Answer these questions about the book club transcript below.
(a) Which book is named in the title?
(b) According to SS, what term did Naz mention?
(c) What kind of degree does LK have?

[[ READING TEXT, beginning ]]

February 8, 2012 • Podcasts
Shameless Book Club: ‘Feminism For Real’!
Continued from page 2
SS – Is there anything else before I ask another question?
JH – I feel the same way!
SS – So, Naz, you had mentioned something that I wanted to come back to a little bit, you talked a little about the book and you also mentioned the term traditional texts, and I guess things that you generally tend to read in graduate school, and so my question to everyone is sort of around this binary, or this dichotomy that is being set up between community-based work, between activism and action and theory. So before and after reading the book, do you feel that there is a disconnect between the theory of feminism, and feminism being whatever it means to you, and the practice of feminism?
LK– Well, I have a critical theory degree, so this is a dichotomy that I am very used to grappling with, and it’s one that frustrates me because it doesn’t exist. We need theory, theory comes out of everyday life. Language, I know, isn’t always accessible, but that’s why we have academics. And a lot of the feminist theory that I read throughout my degree was poetry, it was poetical, it did have different languages in it so I was coming at it being like, yeah, this is the same old story again, I guess. I mean, I get so frustrated with this dichotomy; theory is important, and it provides this certain function as well as the activism, and I don’t - I’m confused about still why theory, writing theory in itself and having that critical response isn’t considered a form of activism, and I guess that’s the way the academy is positioned in the world we live.
RG – Can I make a response?

[[ READING TEXT, end ]]
[[ EXERCISE DATA, beginning ]]

0.1667, 0.4733], ["C", 0.3333, 0.5, 0.4733], ["C", 0.5, 0.8333, 0.4733], ["C", 0.5, 0.3333, 0.4733], ["C", 0.6667, 0.6667, 0.4733], ["C", 0.8333, 0.0, 0.4733], ["C", 0.6667, 0.1667, 0.4733], ["C", 0.8333, 0.5, 0.4733], ["C", 0.0, 0.8333, 0.4733], ["C", 0.0, 0.3333, 0.4733], ["Si", 0.1667, 0.6667, 0.4322], ["Si", 0.3333, 0.0, 0.4322], ["Si", 0.1667, 0.1667, 0.4322], ["Si", 0.3333, 0.5, 0.4322], ["Si", 0.5, 0.8333, 0.4322], ["Si", 0.5, 0.3333, 0.4322], ["Si", 0.6667, 0.6667, 0.4322], ["Si", 0.8333, 0.0, 0.4322], ["Si", 0.6667, 0.1667, 0.4322], ["Si", 0.8333, 0.5, 0.4322], ["Si", 0.0, 0.8333, 0.4322], ["Si", 0.0, 0.3333, 0.4322], ["C", 1.0, 0.5, 0.4186], ["C", 0.1667, 0.8333, 0.4186], ["C", 0.0, 0.0, 0.4186], ["C", 0.1667, 0.3333, 0.4186], ["C", 0.3333, 0.6667, 0.4186], ["C", 0.3333, 0.1667, 0.4186], ["C", 0.5, 0.5, 0.4186], ["C", 0.6667, 0.8333, 0.4186], ["C", 0.5, 1.0, 0.4186], ["C", 0.6667, 0.3333, 0.4186], ["C", 0.8333, 0.6667, 0.4186], ["C", 0.8333, 0.1667, 0.4186], ["Si", 1.0, 0.5, 0.3774], ["Si", 0.1667, 0.8333, 0.3774], ["Si", 0.0, 0.0, 0.3774], ["Si", 0.1667, 0.3333, 0.3774], ["Si", 0.3333, 0.6667, 0.3774], ["Si", 0.3333, 0.1667, 0.3774], ["Si", 0.5, 0.5, 0.3774], ["Si", 0.6667, 0.8333, 0.3774], ["Si", 0.5, 1.0, 0.3774], ["Si", 0.6667, 0.3333, 0.3774], ["Si", 0.8333, 0.6667, 0.3774], ["Si", 0.8333, 0.1667, 0.3774], ["C", 0.1667, 0.6667, 0.3637], ["C", 0.3333, 0.0, 0.3637], ["C", 0.1667, 0.1667, 0.3637], ["C", 0.3333, 0.5, 0.3637], ["C", 0.5, 0.8333, 0.3637], ["C", 0.5, 0.3333, 0.3637], ["C", 0.6667, 0.6667, 0.3637], ["C", 0.8333, 0.0, 0.3637], ["C", 0.6667, 0.1667, 0.3637], ["C", 0.8333, 0.5, 0.3637], ["C", 0.0, 0.8333, 0.3637], ["C", 0.0, 0.3333, 0.3637], ["H", 0.1667, 0.6667, 0.3404], ["H", 0.3333, 0.0, 0.3404], ["H", 0.1667, 0.1667, 0.3404], ["H", 0.3333, 0.5, 0.3404], ["H", 0.5, 0.8333, 0.3404], ["H", 0.5, 0.3333, 0.3404], ["H", 0.6667, 0.6667, 0.3404], ["H", 0.8333, 0.0, 0.3404], ["H", 0.6667, 0.1667, 0.3404], ["H", 0.8333, 0.5, 0.3404], ["H", 0.0, 0.8333, 0.3404], ["H", 0.0, 0.3333, 0.3404], ["Si", 0.9969, 0.5029, 0.9982], ["Si", 0.1645, 0.8347, 0.9994], ["Si", 0.9966, 0.0039, 0.0005], ["Si", 0.1657, 0.3316, 0.9991], ["Si", 0.3299, 0.6655, 0.9985], ["Si", 0.3334, 0.1669, 0.0005], ["Si", 0.5012, 0.5034, 0.0001], ["Si", 0.6655, 0.8327, 0.0012], ["Si", 0.5005, 0.9992, 0.0007], ["Si", 0.6684, 0.3356, 0.9999], ["Si", 0.8299, 0.6701, 0.9987], ["Si", 0.8329, 0.1685, 0.9997], ["C", 0.1642, 0.6674, 0.013], ["C", 0.3329, 0.9999, 0.0136], ["C", 0.1665, 0.1672, 0.0142], ["C", 0.3319, 0.4994, 0.0131], ["C", 0.4976, 0.8314, 0.0139], ["C", 0.5003, 0.3353, 0.0135], ["C", 0.6654, 0.6672, 0.0145], ["C", 0.8304, 0.0017, 0.0145], ["C", 0.6666, 0.1678, 0.014], ["C", 0.8331, 0.504, 0.0133], ["C", 0.9982, 0.8357, 0.0132], ["C", 0.0002, 0.3362, 0.0126], ["Si", 0.166, 0.6665, 0.0541], ["Si", 0.3331, 0.9997, 0.0546], ["Si", 0.1667, 0.1669, 0.0548], ["Si", 0.3329, 0.4998, 0.0542], ["Si", 0.4993, 0.8326, 0.0547], ["Si", 0.5002, 0.3339, 0.0545], ["Si", 0.6666, 0.6665, 0.055], ["Si", 0.8327, 0.0004, 0.055], ["Si", 0.6669, 0.167, 0.0547], ["Si", 0.8337, 0.5011, 0.0543], ["Si", 0.9996, 0.8334, 0.0543], ["Si", 0.0002, 0.3342, 0.0541], ["C", 0.1667, 0.5, 0.0684], ["C", 0.3333, 0.8333, 0.0684], ["C", 0.1667, 1.0, 0.0684], ["C", 0.3333, 0.3333, 0.0684], ["C", 0.5, 0.6667, 0.0684], ["C", 0.5, 0.1667, 0.0684], ["C", 0.6667, 0.5, 0.0684], ["C", 0.8333, 0.8333, 0.0684], ["C", 0.6667, 1.0, 0.0684], ["C", 0.8333, 0.3333, 0.0684], ["C", 0.0, 0.6667, 0.0684], ["C", 0.0, 0.1667, 0.0684], ["Si", 0.1667, 0.5, 0.1096], ["Si", 0.3333, 0.8333, 0.1096], ["Si", 0.1667, 1.0, 0.1096], ["Si", 0.3333, 0.3333, 0.1096], ["Si", 0.5, 0.6667, 0.1096], ["Si", 0.5, 0.1667, 0.1096], ["Si", 0.6667, 0.5, 0.1096], ["Si", 0.8333, 0.8333, 0.1096], ["Si", 0.6667, 1.0, 0.1096], ["Si", 0.8333, 0.3333, 0.1096], ["Si", 0.0, 0.6667, 0.1096], ["Si", 0.0, 0.1667, 0.1096], ["C", 0.1667, 0.6667, 0.1234], ["C", 0.3333, 0.0, 0.1234], ["C", 0.1667, 0.1667, 0.1234], ["C", 0.3333, 0.5, 0.1234], ["C", 0.5, 0.8333, 0.1234], ["C", 0.5, 0.3333, 0.1234], ["C", 0.6667, 0.6667, 0.1234], ["C", 0.8333, 0.0, 0.1234], ["C", 0.6667, 0.1667, 0.1234], ["C", 0.8333, 0.5, 0.1234], ["C", 0.0, 0.8333, 0.1234], ["C", 0.0, 0.3333, 0.1234], ["Si", 0.1667, 0.6667, 0.1645], ["Si", 0.3333, 0.0, 0.1645], ["Si", 0.1667, 0.1667, 0.1645], ["Si", 0.3333, 0.5, 0.1645], ["Si", 0.5, 0.8333, 0.1645], ["Si", 0.5, 0.3333, 0.1645], ["Si", 0.6667, 0.6667, 0.1645], ["Si", 0.8333, 0.0, 0.1645], ["Si", 0.6667, 0.1667, 0.1645], ["Si", 0.8333, 0.5, 0.1645], ["Si", 0.0, 0.8333, 0.1645], ["Si", 0.0, 0.3333, 0.1645], ["C", 1.0, 0.5, 0.1781], ["C", 0.1667, 0.8333, 0.1781], ["C", 0.0, 0.0, 0.1781], ["C", 0.1667, 0.3333, 0.1781], ["C", 0.3333, 0.6667, 0.1781], ["C", 0.3333, 0.1667, 0.1781], ["C", 0.5, 0.5, 0.1781], ["C", 0.6667, 0.8333, 0.1781], ["C", 0.5, 1.0, 0.1781], ["C", 0.6667, 0.3333, 0.1781], ["C", 0.8333, 0.6667, 0.1781], ["C", 0.8333, 0.1667, 0.1781], ["Si", 1.0, 0.5, 0.2193], ["Si", 0.1667, 0.8333, 0.2193], ["Si", 0.0, 0.0, 0.2193], ["Si", 0.1667, 0.3333, 0.2193], ["Si", 0.3333, 0.6667, 0.2193], ["Si", 0.3333, 0.1667, 0.2193], ["Si", 0.5, 0.5, 0.2193], ["Si", 0.6667, 0.8333, 0.2193], ["Si", 0.5, 1.0, 0.2193], ["Si", 0.6667, 0.3333, 0.2193], ["Si", 0.8333, 0.6667, 0.2193], ["Si", 0.8333, 0.1667, 0.2193], ["C", 0.1667, 0.6667, 0.233], ["C", 0.3333, 0.0, 0.233], ["C", 0.1667, 0.1667, 0.233], ["C", 0.3333, 0.5, 0.233], ["C", 0.5, 0.8333, 0.233], ["C", 0.5, 0.3333, 0.233], ["C", 0.6667, 0.6667, 0.233], ["C", 0.8333, 0.0, 0.233], ["C", 0.6667, 0.1667, 0.233], ["C", 0.8333, 0.5, 0.233], ["C", 0.0, 0.8333, 0.233], ["C", 0.0, 0.3333, 0.233], ["H", 0.1667, 0.6667, 0.2563], ["H", 0.3333, 0.0, 0.2563], ["H", 0.1667, 0.1667, 0.2563], ["H", 0.3333, 0.5, 0.2563], ["H", 0.5, 0.8333, 0.2563], ["H", 0.5, 0.3333, 0.2563], ["H", 0.6667, 0.6667, 0.2563], ["H", 0.8333, 0.0, 0.2563], ["H", 0.6667, 0.1667, 0.2563], ["H", 0.8333, 0.5, 0.2563], ["H", 0.0, 0.8333, 0.2563], ["H", 0.0, 0.3333, 0.2563], ["In", 0.5711, 0.3651, 0.8793], ["O", 0.8403, 0.6787, 0.6319], ["O", 0.4044, 0.6711, 0.6846], ["O", 0.1666, 0.824, 0.632], ["O", 0.0307, 0.7152, 0.9102], ["In", 0.5986, 0.4376, 0.6664], ["In", 0.2019, 0.2215, 0.8284], ["O", 0.7051, 0.8599, 0.7422], ["O", 0.4658, 0.8151, 0.7889], ["O", 0.6254, 0.6341, 0.8064],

[[ EXERCISE DATA, end ]]

* _SOLUTION TO THIS EXERCISE_:
(a) The title names the book "Feminism For Real."
(b) Naz mentioned the term "traditional texts."
(c) LK has a critical theory degree.